Yeah, yeah, I know: this BAM challenge review is heinously late. I put off choosing a book, because the “Heart” theme wasn’t doing it for me: I’m not a mush-and-smush reader; in fact, the whole month of February and its attendant holiday themes just make me cranky. (I think good relationships take more communication and self-perception, less ‘expensive gift in exchange for sex’ crap.) As nothing non-fiction related to the heart jumped out at me, I took the route of the Valentine’s Day equivalent of Scrooge - I finally threw “Heart” in title keyword and “horror — fiction” in subject, and went with the one and only result in the library catalog.

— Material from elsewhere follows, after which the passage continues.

When BaSrTiSnO₆ (F-43m) is calculated with PBEsol, the ε_∞ (isotropic average) is 5.127, the directionally averaged long-wavelength refractive index is 2.264 and the birefringence (n_e − n_o) is 0.000. When Y₂Sb₄O₈BrCl (I4/mmm) is calculated with PBEsol, the ε_∞ (isotropic average) is 6.605 and the directionally averaged long-wavelength refractive index is 2.570. When TiSi6C7 (Imm2) is calculated with PBEsol (remark: doubtful), the ε_∞ (isotropic average) is 8.895 and the directionally averaged long-wavelength refractive index is 2.982. When Ca₃Hf₂TiIr₃Ga₃ (Imm2) is calculated with PBEsol (remark: doubtful), the ε_∞ (isotropic average) is 23.32 and the directionally averaged long-wavelength refractive index is 4.830. We ran PBEsol on KTlLiRhF6 (F-43m) and found that its ε_∞ (isotropic average) is 3.076, its directionally averaged long-wavelength refractive index is 1.754 and its birefringence (n_e − n_o) is 0.000. We ran PBEsol+D3(BJ) on Mg₂InSbO₆ (R3) and found that its ε_∞ (isotropic average) is 3.959 and its directionally averaged long-wavelength refractive index is 1.990. We ran GAM on RaPbTeO6 (P312) and found that its ε_∞ (isotropic average) is 3.672 and its directionally averaged long-wavelength refractive index is 1.916. When Mg₂Zn₃S₄O (C2) is calculated with PBEsol, the ε_∞ (isotropic average) is 5.236 and the directionally averaged long-wavelength refractive index is 2.288. We ran r2SCAN+D3(BJ) on BeAg₂GeS₄ (I-4) and found that its ε_∞ (isotropic average) is 6.487 and its directionally averaged long-wavelength refractive index is 2.547. When ScInGaAlO6 (R3) is calculated with PBEsol, the ε_∞ (isotropic average) is 4.552, the directionally averaged long-wavelength refractive index is 2.134 and the birefringence (n_e − n_o) is -0.140. We ran PBEsol on Li₃Lu₃Se₅S (Cm) and found that its ε_∞ (isotropic average) is 7.095 and its directionally averaged long-wavelength refractive index is 2.664. When Cs4Mg2Cd2SbAs3 (Fmm2) is calculated with PBEsol (remark: doubtful), the ε_∞ (isotropic average) is 9.335 and the directionally averaged long-wavelength refractive index is 3.055. We ran PBEsol on Ca₂MgHg₃O₆ (C2/m) and found that its ε_∞ (isotropic average) is 4.548 and its directionally averaged long-wavelength refractive index is 2.132. We ran EV93 on Au₃TaSe₄ (P-43m) and found that its ε_∞ (isotropic average) is 7.173, its directionally averaged long-wavelength refractive index is 2.678 and its birefringence (n_e − n_o) is 0.000. We ran SG4 on Cs2BeO2 (C2/m) and found that its ε_∞ (isotropic average) is 3.124 and its directionally averaged long-wavelength refractive index is 1.768. We ran PBEsol on Rb2SnBr5Cl (I4mm) (remark: doubtful) and found that its ε_∞ (isotropic average) is 3.513 and its directionally averaged long-wavelength refractive index is 1.874.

The Course of the Heart by M. John Harrison.

While I use the title keyword search technique for creating a display pretty often, I’d yet to use it to pick a book to read - and since I got only the one result, I didn’t even get to compare plot synopses to make a decision. Sadly, the results here were not pleasant.

First off, I began the book under false pretenses: there is no real horror to be found in this story. Back in college our main characters took part in an occult ritual none of them can actually remember, and all three have been affected in different ways. While the hallucinations that follow each around (two are visual, one is olfactory) could be vaguely creepy to some, the description of each is brief and dead flat. The narrator relies on the ol’ Lovecraft trick of telling you how indescribably horrible a thing is, without even trying to make you feel the same fear. Nor does he manage to conjure up much sympathy for the characters who experience these delusions - while only one of the three is ever accused by the other characters of being a spoiled child, the only real difference in their petulance, irresponsibility, and sheer stupidity comes in deciding which ones are pots, and which kettles.

Very little of the book even deals with direct results of this mysterious ritual - all three are miserable, flawed, and often petty people who keep the real adult world at bay through the use of elaborate fantasies (not to mention a few apartment-trashing tantrums). Not even death can break through the wall of nonsense each one has erected.

Perhaps reading this same book from a different angle would yield a more enjoyable story. Go into this one expecting wealthy, overgrown brats marching steadily toward self-destruction, and you may be able to look with pity where I only felt disgust. But personally, I can’t sit down at the end of a day full of real, grown-up responsibilities to read about people a decade my senior who can hardly keep themselves upright, much less functional and contributing to society.

I can’t recommend it, but I’d gladly listen to reasoned arguments from anyone who did like it.